Of course, dramatic changes in the supply/demand balance for one or many items can cause inflation as well. One of the best investments of the early 1990′s was freon. As government regulations required producers to stop making it, existing supplies grew in value by a factor of 50 or 100. A forward thinking auto mechanic with a warehouse could have made a fortune. One area worth watching is what happens to world energy prices as China and India begin consuming more energy for industry, transportation, and personal use. In light of the 1998 currency crisis, this seems remote, but they will recover soon enough. Even a small per capita increase will have a huge impact on demand, due to the size of their populations.

Taxes

Taxes work in conjunction with inflation to impede your success. If a currency is inflating at five percent a year, then a year later you will need five percent more just to stay even. But some governments (including the United States) assess a tax on any capital gains you earn. So, if you want to keep up with the rotting of your money (inflation), you need to earn more than the inflation rate to cover the taxes. If you pay 33 percent in taxes, then you need to earn 7.5 percent in order to just stay even with five percent inflation. This is just an added demand of your life’s energy, and a way for the government to collect energy from you.

Currency Exchange Rates

Currency exchange rates reflect the varying value of different moneys. Remember that money is a STORE of energy, and that it’s value is determined when it is converted back into a product created by the energy of another person. If people suddenly become unwilling to accept your money for their energy, the products they produce become unavailable to you.
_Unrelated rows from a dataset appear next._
Rb2NaNbOF5 (I4mm, no. 107), Cl_F (4-fold site), 1 in 20 by PBEsol (remark: doubtful: the average over energy may be far from the value at the Fermi level itself, and can even change the other way) → density of states within about 0.4 eV of the Fermi level 0.289 states/eV per atom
Computed values

Within r2SCAN+rVV10//rev-vdW-DF2, the reaction Ru(cymene)* → Ru* + cymene* on Ru(10-11) (cymene: p-cymene) (remark: this method puts whole depositions too far uphill) is found to have a ΔE of reaction with adsorbates at infinite separation of -0.35 eV.
the dissociation of adsorbed AlBr into adsorbed Al and Br on Mo(111) was studied in rev-vdW-DF2 (remark: this method puts whole depositions too far uphill), where its ΔE of reaction with adsorbates at infinite separation equals -0.50 eV.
MnCr₃Se₈ (space group R-3m, #166) by rev-vdW-DF2 → V/N 20.5 A^3/atom
Ni₂CoRu (space group Imm2, #44), +1.5% uniaxial strain along [001] by DFT-PBEsol → V/N 11.3 A^3/atom
Sb3Se4 (space group P63/m) by DFT-PBEsol → V/N 26.8 A^3/atom
CuPd (space group R-3m, #166), at 3 GPa by DFT-PBEsol → V/N 12.9 A^3/atom [measured: CuPd (Pm-3m) at ambient pressure: volume = 13.34 Å³/atom (diffraction)]
Zr₂Pr₂O₅S₂ (space group I4/mmm, #139) by DFT-PBEsol → V/N 17.0 A^3/atom
Sc2CI2 (space group P-3m1), -1.5% biaxial strain in the (0001) plane by rev-vdW-DF2 → V/N 22.4 A^3/atom
C22H12Se4 (space group P-1) by r²SCAN+rVV10 → V/N 11.4 A^3/atom
Sc₆Mg₂O (space group Fm-3m, #225) by DFT-HSE06 → V/N 21.0 A^3/atom
Mg₅Hg₂S₄Se₃ (space group R3m, #160), +3% biaxial strain in the (11-20) plane by DFT-PBEsol → V/N 25.6 A^3/atom
TaZrSr₂O₆ (space group Fm-3m, #225) by MACE-MPA-0 (machine-learned potential) → V/N 14.0 A^3/atom
Ni₃Pt₂Co₂ (space group R3m, #160) by DFT-PBEsol → V/N 12.1 A^3/atom
NaNbS2 (space group P-6m2) by DFT-r2SCAN → V/N 18.0 A^3/atom [measured: NaNbS2 (P63/mmc): volume = 17.81 Å³/atom (diffraction)]
WC-type MoC, -1% uniaxial strain along [1-100] by DFT-r2SCAN → V/N 10.3 A^3/atom
WSbS₅ (space group C2/c, #15) by DFT-r2SCAN → V/N 23.2 A^3/atom
GeSeTe (space group P1, #1) by rev-vdW-DF2 → V/N 29.4 A^3/atom
double perovskite WCoCa₂O₆, no spin by DFT-r2SCAN → V/N 11.1 A^3/atom [measured: WCoCa2O6 (P21/c): volume = 11.67 Å³/atom (diffraction)]
ZnPt₄Hf₂Mg (space group R-3m, #166), -1.2% uniaxial strain along [0001] by r²SCAN+SOC → V/N 16.5 A^3/atom
ZnHgSe₂ (space group Cm, #8), Cm order with 54% unlike pairs by Stillinger-Weber (force field) → V/N 25.3 A^3/atom
TaYN₂O (space group P2₁/c, #14) by DFT-PBEsol → V/N 12.3 A^3/atom
Ba2SnTe3 (space group C2/c), +0.75% biaxial strain in the (001) plane by DFT-HSE06 → V/N 41.1 A^3/atom
ScLu₃Ge₄ (space group Cm, #8) by DFT-PBEsol → V/N 20.0 A^3/atom
Zr2Pd2InP (space group I-42d), +0.75% biaxial strain in the (100) plane by PET-MAD-S 1.6 (machine-learned potential) → V/N 19.9 A^3/atom
TiMnO3 (space group R3c), at 10 GPa by PET-OMat-S (machine-learned potential) → V/N 10.5 A^3/atom [measured: TiMnO3 (R-3) at ambient pressure: volume = 10.89 Å³/atom (diffraction)]
GaAgGeSe₄ (space group I-4, #82) by r²SCANh → V/N 25.4 A^3/atom
TiMo₃WC₅ (space group Amm2, #38) by PET-OMat-S (machine-learned potential) → V/N 10.5 A^3/atom
Ru4PtNi (space group Cm), Cm order with 38% unlike pairs by MACE-MPA-0 (machine-learned potential) → V/N 13.7 A^3/atom
MgTl₂H₄ (space group I4/mmm, #139) by DFT-PBEsol → V/N 14.5 A^3/atom
AlGa₆Hg (space group P4/mmm, #123), at 10 GPa by PET-OMat-S (machine-learned potential) → V/N 17.0 A^3/atom
Co7Ni3 (space group C2/m) by SevenNet-l3i5 (machine-learned potential) → V/N 10.8 A^3/atom
Ir₃Ag₂Co₂ (space group Cm, #8), +1.6% biaxial strain in the (001) plane by DFT-r2SCAN (remark: doubtful) → V/N 14.7 A^3/atom
AlZnHf₂ (space group Pmmm, #47) by DFT-r2SCAN → V/N 18.2 A^3/atom
chalcopyrite GaCuS₂ (space group I-42d, #122), -3.6% biaxial strain in the (110) plane by DFT-PBEsol → V/N 17.5 A^3/atom [measured: unstrained GaCuS2 (I-42d): volume = 18.75 Å³/atom (diffraction)]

People become unwilling to accept your money because they have doubts as to its future value (their future ability to convert it into the energy of others). These doubts sometimes arise all at once (as recently happened in Zimbabwe) or gradually over time (as has happened with the U.S. Dollar). In both cases, people left holding the currency “give up” some of the energy they originally used to acquire it.

We will not go into a detailed tutorial on the currency and futures markets now. Just be aware that there are companies and individual speculators who try to predict the future value of a currency, and will buy or sell that currency in an attempt to make a profit. These speculators provide a valuable service by constantly pricing a currency and providing liquidity for those who need to convert currencies as a part of their business. The creation of derivatives have allowed these bets to become more and more leveraged and more and more intertwined. With derivatives, a price increase in cotton might have an impact on titanium prices, or vice-versa. Thus, even as we become more specialized, we become more inter-dependent.

Currency exchange rates have little direct impact on the individual consumer, since most of her purchases are in her native currency. However, to the extent that she buys imported goods (cars, gasoline, clothing) the changing value of currency exchange rates has an impact on her ability to convert money into products or services. Moreover, currency exchange rates indirectly influence the financial markets on a macro basis. As people evaluate their different options for storing energy, the weaker currencies will have to pay a higher interest rate to investors. Investors demand this in order to maintain or increase the value of their stored energy (money). Of course, rising or falling interest rates have an impact on the equity markets. They also have an impact on people’s expectations for inflation, and therefore commodity markets. Ultimately, all markets are interconnected.

Money as the basis for human interaction

Now that you understand the true nature of money (and investing), it should be obvious that money is our agreed upon way of exchanging energy between us. It is more convenient than barter. It is useful at any level from person-to-person to government-to-government. As we exchange products and energy with our neighbors, we become more tightly bound to each other. This is the road of peace, based upon mutual self-interest.